The Netherlands Antilles, a Caribbean nation, is made up of five islands. These are divided geographically into two groups: the Leeward Islands (northern) of Saba, Sint Eustantius and Sint Maarten, and the Windward Islands (southern) of Bonaire and Curaçao. The latter are located just off the coast of Venezuela; the former lie east of the US Virgin Islands. Sint Maarten in turn is the southern portion of the island of Saint Martin. The northern portion is governed by France, known as Saint-Martin, a part of Guadeloupe.
The Windward Islands are all of volcanic origin and hilly, and are largely unsuitable for agriculture. The Leeward Islands derive from both volcanic and coral origins. The highest point in the nation is Mount Scenery. At 862 metres (2,828 feet) in elevation, on Saba, it is the highest point in all the Netherlands.
The islands were discovered by Spanish explorers and claimed for Spain at different times: by Christopher Columbus in 1493 (Windward group), and by Alonso de Ojeda in 1499 (Leeward group). In the 17th century the islands were conquered by members of the Dutch West India Company, who used them as a base for the slave trade.
Aruba was once part of the Netherlands Antilles, but broke away and gained independence in 1986. On February 12, 2007 an agreement was reached concerning all the islands except Curaçao, by which the Netherlands Antilles will cease to be a political entity as of December 15, 2008.
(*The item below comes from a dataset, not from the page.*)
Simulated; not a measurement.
{"material": "amorphous SiO₂/largely crystalline HfO₂ with an oxide layer of 75% Nb and 25% Ca", "family": "dipole layers between amorphous silica and largely crystalline hafnia", "design": {"dopant": "Ca", "codopant": "Nb", "share": 75}, "added_cations_1e14_per_cm2": {"Ca": 1.81, "Nb": 5.44}, "method": "Learned potentials made this structure. NEP89 quenched the two films, and PET-MAD relaxed them, and then, with every mass set to 25 u, melted the middle of the stack at 5000 K, held it at 3200 K for 4.5 ps, cooled it to 1400 K in 9 ps and then to 100 K, and relaxed it. r²SCAN at 500 eV (PAW, Γ point, dipole correction) then relaxed it for up to 12 steps, towards 0.12 eV/Å. Atoms tagged 0 stayed where the potentials put them, and those tagged 2 moved as one body. The undoped stacks' and crystalline oxides' values were calculated beforehand in the DFT code, with the same PAW files. A threshold shift is the vacuum step of a blank, which is the same stack with a layer of HfO₂, less this stack's.", "check_against_measurements": "This method missed its check: for six elements, differences between mean shifts were 0.32 V off, where 0.25 was allowed and predicting no change gives 0.44. That supports a large change's direction, and not its size. The other quantities are unchecked. No measured shift was compared for Ca. No measured shift was compared for Nb.", "limits": "There is no silicon channel, gate metal or fixed charge, and the layer was put at the interface by hand. The potentials have no explicit long-range electrostatics. PET-MAD's energies favour large dipoles more than r²SCAN's do, so it probably exaggerates differences between layers. The slab's free faces can set its gap. The melt's height is fixed by an assumed volume for each oxide, which the added thickness mostly repeats.", "note": "This is one small glass. Its step scatters from glass to glass by 0.6 to 1.2 V, depending on the layer, so only the mean of many is a prediction. A state's shares are as the DFT code divides it among the atoms, and another division would give other shares.", "zero_of_the_shifts": "The blank only adds HfO₂ to HfO₂, which should shift nothing, yet its vacuum step lies 0.26 ± 0.05 V from that of the stack with no layer, for an unknown cause. So the zero of these shifts is unsure by about that much, and those from the blank were mostly more negative than the measured ones.", "threshold_shift_of_all_cells_V": {"mean": -0.289, "standard_error": 0.073, "cells": 126, "mean_from_the_stack_with_no_layer": -0.029}, "r2SCAN": {"vacuum_step_hafnia_less_silica_eV": -0.948, "slab_gap_eV": 3.487, "highest_filled_state_shares": {"Si": 0.0, "O": 0.95, "Hf": 0.05, "Ca": 0.0, "Nb": 0.0}, "lowest_empty_state_shares": {"Si": 0.0, "O": 0.3, "Hf": 0.02, "Ca": 0.0, "Nb": 0.68}, "threshold_shift_V": -0.885, "largest_force_left_eV_per_angstrom": 0.094, "dopants": {"Ca": {"effective_coordination_number": 4.85, "oxygen_bond_angstrom": 2.308, "share_of_its_oxygens_on_Si": 0.1, "share_of_its_oxygens_on_Hf": 0.6}, "Nb": {"effective_coordination_number": 4.54, "oxygen_bond_angstrom": 1.91, "share_of_its_oxygens_on_Si": 0.17, "share_of_its_oxygens_on_Hf": 0.54}}, "Si_O_Si_bridges": 45, "oxygens_on_one_Si": 6, "O_O_bonds": 0}, "structure_from_the_learned_potentials": {"cell_angstrom": [10.5, 10.5, 30.0], "elements": "Si O O O O Si O Si O O O O O O O O Si O O O O Si Si O Si Si Si Si O O O O O O O O O Si O O O Si Si O O O Si O Si Si Si Si O O Si O O O O O O O Si Si O O Si Si O Si O O Hf O O O Hf O O Hf O Hf Hf Hf O O O Hf Hf Hf O O O O O O O O O O O Hf O Hf Hf O O O Hf Hf O Hf O Hf O O O O O Hf Hf O O O O O Hf O O O O Hf Hf O Hf O O O O O O O Hf Hf O O Ca Nb O O O O O Nb Ca O Nb O O Nb O O O O Nb O O O Nb", "tags": "1111100110011010000000000111011101111111110010011001101101101011000000012121111111212112121212121221222211211111112122222122211122122111222212221111111111111111111111111", "positions_angstrom": [[2.484, 9.656, 11.21], [3.541, 0.537, 18.774], [1.878, 10.408, 12.542], [2.445, 8.025, 11.356], [3.929, 10.234, 10.672], [8.188, 0.898, 7.04], [1.486, 5.811, 5.391], [1.312, 3.999, 12.525], [9.2, 3.035, 15.275], [5.612, 6.841, 7.388], [10.018, 4.666, 8.651], [8.332, 3.161, 10.448], [8.578, 4.578, 19.182], [2.063, 1.444, 8.011], [8.79, 9.064, 10.561], [3.98, 1.221, 6.063], [5.26, 0.381, 6.633], [0.76, 6.857, 7.707], [5.217, 0.581, 8.234], [10.128, 4.132, 6.144], [8.543, 2.496, 7.367], [6.962, 6.324, 8.186], [1.515, 7.2, 6.3], [6.756, 0.891, 6.228], [4.861, 9.972, 9.342], [2.479, 6.387, 11.237], [9.83, 2.525, 10.738], [0.315, 0.352, 12.828], [9.312, 0.175, 6.066], [2.486, 2.864, 12.331], [8.216, 5.386, 11.815], [4.022, 5.869, 11.375], [3.102, 7.544, 6.514], [8.048, 7.779, 12.818], [9.974, 1.318, 11.82], [4.327, 10.038, 16.348], [6.269, 9.451, 9.953], [0.243, 2.571, 14.998], [1.442, 10.214, 10.123], [10.419, 1.803, 9.399], [6.816, 5.415, 9.543], [3.738, 2.622, 13.369], [1.259, 4.335, 6.105], [4.125, 8.691, 8.649], [1.737, 5.872, 9.881], [7.865, 5.227, 7.321], [2.407, 1.551, 6.381], [7.477, 10.315, 12.409], [7.666, 6.243, 13.091], [0.943, 5.465, 8.528], [9.067, 4.085, 7.4], [7.742, 9.16, 9.336], [3.356, 1.943, 14.782], [0.387, 9.993, 7.93], [8.571, 9.135, 12.161], [8.584, 9.746, 20.86], [1.448, 0.438, 5.685], [9.972, 9.472, 12.888], [5.993, 4.035, 11.491], [7.754, 7.709, 8.619], [0.24, 3.718, 11.344], [8.077, 10.421, 8.385], [7.382, 4.476, 10.764], [5.049, 5.056, 12.354], [0.643, 8.482, 5.748], [5.111, 9.277, 6.309], [0.287, 9.986, 6.307], [4.492, 8.036, 7.192], [2.027, 2.975, 5.647], [0.948, 0.635, 8.932], [1.867, 4.512, 7.608], [0.817, 3.748, 14.046], [8.321, 9.82, 23.07], [6.042, 4.594, 18.843], [4.44, 9.813, 24.556], [8.573, 6.417, 20.947], [10.054, 1.144, 20.47], [4.888, 1.66, 12.727], [8.684, 7.863, 18.785], [2.06, 6.384, 19.235], [6.742, 8.168, 15.428], [4.749, 8.046, 20.471], [0.486, 1.059, 24.167], [2.88, 1.144, 16.568], [7.206, 1.071, 22.787], [7.714, 6.082, 17.112], [4.581, 6.933, 16.403], [5.738, 1.066, 24.181], [7.316, 6.246, 19.293], [3.078, 6.304, 23.076], [3.264, 9.85, 20.94], [1.631, 9.806, 24.594], [3.288, 8.14, 19.052], [4.44, 6.308, 24.558], [5.859, 6.296, 20.749], [1.633, 6.304, 24.595], [2.533, 8.296, 15.162], [6.886, 6.32, 24.609], [1.636, 2.805, 24.594], [3.328, 6.355, 20.953], [4.49, 4.564, 22.593], [0.488, 8.057, 24.172], [4.486, 1.061, 22.595], [0.488, 4.556, 24.17], [2.083, 3.022, 19.158], [6.197, 8.054, 18.945], [4.443, 2.816, 24.55], [3.397, 4.827, 18.975], [7.348, 2.828, 19.289], [9.923, 8.068, 20.416], [6.227, 1.05, 18.949], [4.735, 1.036, 20.399], [0.603, 6.41, 20.664], [10.023, 4.597, 20.508], [9.733, 1.071, 22.583], [3.314, 2.79, 20.77], [9.738, 8.065, 22.588], [4.491, 8.056, 22.598], [9.691, 9.82, 24.541], [5.737, 4.566, 24.183], [8.324, 6.32, 23.076], [9.928, 8.08, 15.953], [7.208, 8.068, 22.79], [6.886, 2.817, 24.603], [6.883, 9.817, 24.6], [5.811, 9.812, 20.737], [4.737, 4.591, 20.48], [5.818, 2.824, 20.688], [1.96, 1.056, 22.779], [9.692, 6.314, 24.549], [8.592, 2.752, 20.958], [8.322, 2.82, 23.072], [3.076, 9.807, 23.077], [0.63, 9.797, 20.658], [7.295, 9.837, 19.266], [0.889, 4.619, 18.922], [9.735, 4.568, 22.587], [1.964, 8.055, 22.786], [7.208, 4.573, 22.792], [1.96, 4.556, 22.781], [1.154, 1.126, 19.067], [9.694, 2.816, 24.543], [5.739, 8.063, 24.185], [3.076, 2.808, 23.072], [0.6, 2.877, 20.717], [4.29, 4.164, 13.483], [8.47, 1.174, 16.497], [7.834, 4.422, 15.93], [1.016, 2.164, 16.348], [6.728, 0.824, 14.945], [6.186, 4.218, 15.42], [3.348, 2.76, 17.538], [7.639, 3.061, 17.279], [1.286, 8.123, 16.529], [4.492, 4.71, 16.926], [0.207, 1.094, 14.257], [4.563, 8.463, 15.464], [4.95, 9.227, 13.657], [6.031, 6.121, 13.092], [2.081, 9.823, 19.311], [8.332, 5.703, 14.46], [1.849, 6.499, 17.117], [1.772, 9.898, 17.184], [0.835, 8.202, 18.753], [8.116, 7.961, 16.591], [8.754, 1.109, 18.937], [1.711, 5.574, 12.427], [7.82, 9.679, 17.246], [5.979, 0.278, 13.446]]}, "structure_after_r2SCAN": {"cell_angstrom": [10.5, 10.5, 30.0], "elements": "Si O O O O Si O Si O O O O O O O O Si O O O O Si Si O Si Si Si Si O O O O O O O O O Si O O O Si Si O O O Si O Si Si Si Si O O Si O O O O O O O Si Si O O Si Si O Si O O Hf O O O Hf O O Hf O Hf Hf Hf O O O Hf Hf Hf O O O O O O O O O O O Hf O Hf Hf O O O Hf Hf O Hf O Hf O O O O O Hf Hf O O O O O Hf O O O O Hf Hf O Hf O O O O O O O Hf Hf O O Ca Nb O O O O O Nb Ca O Nb O O Nb O O O O Nb O O O Nb", "tags": "1111100110011010000000000111011101111111110010011001101101101011000000012121111111212112121212121221222211211111112122222122211122122111222212221111111111111111111111111", "positions_angstrom": [[2.474, 9.71, 11.236], [3.212, 0.927, 18.843], [1.845, 10.492, 12.547], [2.422, 8.078, 11.37], [3.928, 10.258, 10.673], [8.188, 0.898, 7.04], [1.486, 5.811, 5.391], [1.232, 4.099, 12.536], [9.035, 3.214, 15.347], [5.612, 6.841, 7.388], [10.018, 4.666, 8.651], [8.331, 3.208, 10.446], [8.259, 4.952, 19.237], [2.063, 1.444, 8.011], [8.777, 9.127, 10.579], [3.98, 1.221, 6.063], [5.26, 0.381, 6.633], [0.76, 6.857, 7.707], [5.217, 0.581, 8.234], [10.128, 4.132, 6.144], [8.543, 2.496, 7.367], [6.962, 6.324, 8.186], [1.515, 7.2, 6.3], [6.756, 0.891, 6.228], [4.861, 9.972, 9.342], [2.458, 6.444, 11.226], [9.837, 2.582, 10.713], [0.291, 0.47, 12.862], [9.312, 0.175, 6.066], [2.403, 2.96, 12.426], [8.216, 5.456, 11.81], [4.001, 5.927, 11.328], [3.102, 7.544, 6.514], [8.032, 7.879, 12.816], [9.961, 1.403, 11.816], [4.155, 10.314, 16.481], [6.263, 9.437, 9.944], [0.065, 2.751, 15.01], [1.443, 10.231, 10.124], [10.423, 1.82, 9.39], [6.812, 5.433, 9.542], [3.687, 2.768, 13.427], [1.259, 4.335, 6.105], [4.125, 8.691, 8.649], [1.732, 5.9, 9.872], [7.865, 5.227, 7.321], [2.407, 1.551, 6.381], [7.404, 10.395, 12.422], [7.647, 6.346, 13.058], [0.943, 5.465, 8.528], [9.067, 4.085, 7.4], [7.742, 9.163, 9.341], [3.329, 2.191, 14.882], [0.387, 9.993, 7.93], [8.535, 9.25, 12.178], [8.226, 10.115, 20.906], [1.448, 0.438, 5.685], [9.923, 9.606, 12.923], [5.993, 4.094, 11.5], [7.754, 7.709, 8.619], [0.24, 3.793, 11.291], [8.077, 10.421, 8.385], [7.386, 4.522, 10.775], [5.041, 5.147, 12.316], [0.643, 8.482, 5.748], [5.111, 9.277, 6.309], [0.287, 9.986, 6.307], [4.492, 8.036, 7.192], [2.027, 2.975, 5.647], [0.948, 0.635, 8.932], [1.867, 4.512, 7.608], [0.623, 3.911, 14.018], [7.95, 10.215, 23.125], [5.722, 4.956, 18.895], [4.069, 10.208, 24.611], [8.218, 6.805, 21.002], [9.714, 1.523, 20.534], [4.783, 1.773, 12.74], [8.39, 8.164, 18.814], [1.731, 6.76, 19.302], [6.542, 8.465, 15.485], [4.42, 8.424, 20.533], [0.115, 1.453, 24.222], [2.727, 1.456, 16.666], [6.835, 1.466, 22.842], [7.491, 6.397, 17.135], [4.354, 7.233, 16.487], [5.366, 1.461, 24.236], [6.989, 6.613, 19.346], [2.707, 6.699, 23.131], [2.903, 10.252, 20.999], [1.26, 10.201, 24.649], [2.966, 8.524, 19.125], [4.069, 6.702, 24.613], [5.519, 6.666, 20.796], [1.262, 6.698, 24.65], [2.319, 8.654, 15.244], [6.514, 6.714, 24.663], [1.264, 3.2, 24.649], [2.985, 6.735, 21.006], [4.119, 4.958, 22.648], [0.117, 8.452, 24.226], [4.115, 1.456, 22.65], [0.116, 4.951, 24.225], [1.755, 3.394, 19.194], [5.889, 8.432, 19.029], [4.072, 3.21, 24.604], [3.07, 5.202, 19.021], [7.016, 3.213, 19.344], [9.575, 8.444, 20.473], [5.871, 1.452, 19.0], [4.389, 1.437, 20.467], [0.26, 6.798, 20.719], [9.692, 4.977, 20.569], [9.362, 1.465, 22.638], [2.967, 3.176, 20.819], [9.366, 8.46, 22.642], [4.119, 8.451, 22.653], [9.319, 10.215, 24.596], [5.366, 4.961, 24.238], [7.952, 6.714, 23.131], [9.678, 8.474, 16.005], [6.837, 8.463, 22.845], [6.515, 3.212, 24.658], [6.512, 10.212, 24.655], [5.451, 10.208, 20.792], [4.393, 4.97, 20.536], [5.484, 3.215, 20.754], [1.588, 1.451, 22.834], [9.321, 6.709, 24.604], [8.252, 3.14, 21.011], [7.95, 3.215, 23.127], [2.705, 10.202, 23.132], [0.278, 10.173, 20.736], [6.935, 10.247, 19.326], [0.563, 4.996, 18.98], [9.364, 4.963, 22.642], [1.593, 8.45, 22.841], [6.837, 4.968, 22.847], [1.589, 4.95, 22.836], [0.796, 1.488, 19.126], [9.323, 3.211, 24.598], [5.368, 8.458, 24.24], [2.705, 3.203, 23.127], [0.267, 3.258, 20.762], [4.27, 4.296, 13.457], [8.175, 1.484, 16.587], [7.652, 4.734, 15.985], [0.88, 2.417, 16.356], [6.595, 1.004, 14.927], [6.008, 4.603, 15.462], [3.083, 3.118, 17.617], [7.367, 3.389, 17.327], [1.033, 8.505, 16.585], [4.244, 5.016, 16.985], [0.155, 1.268, 14.261], [4.342, 8.765, 15.559], [4.77, 9.424, 13.726], [6.016, 6.241, 13.006], [1.729, 10.201, 19.387], [8.264, 5.832, 14.454], [1.559, 6.883, 17.194], [1.543, 10.252, 17.261], [0.511, 8.603, 18.813], [7.886, 8.3, 16.686], [8.406, 1.474, 19.01], [1.682, 5.658, 12.426], [7.519, 10.011, 17.344], [5.887, 0.397, 13.44]]}, "run_times": ["melt and quench of 2 cells with the learned potential PET-MAD, 64 runs (169 atoms): 3,051 to 6,367 s each on 4 vCPUs (AMD EPYC).", "r²SCAN relaxation, 128 runs (169 atoms): 98 to 828 s each on 16 vCPUs (AMD EPYC, Intel Xeon).", "HSE06 single point, 3 runs (169 atoms): 492 to 898 s each on 16 vCPUs (AMD EPYC, Intel Xeon)."]}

While Dutch is the official language of the country (also English on the Leeward Islands), the national language is Papiamento, a Creole mainly of Portuguese and Spanish. Netherlands Antilles Creole English is also widely spoken—a variation of English-based Creoles found throughout the Caribbean region. Language use is moving more toward Spanish, with the islands’ proximity to South America. A full Bible in Papiamento was published in 1997.
Most residents would identify themselves as Christian, with more than 70% being Roman Catholic. Curaçao is also home to a significant population of Portuguese Sephardic Jews who arrived there from Amsterdam and Brazil in 1654.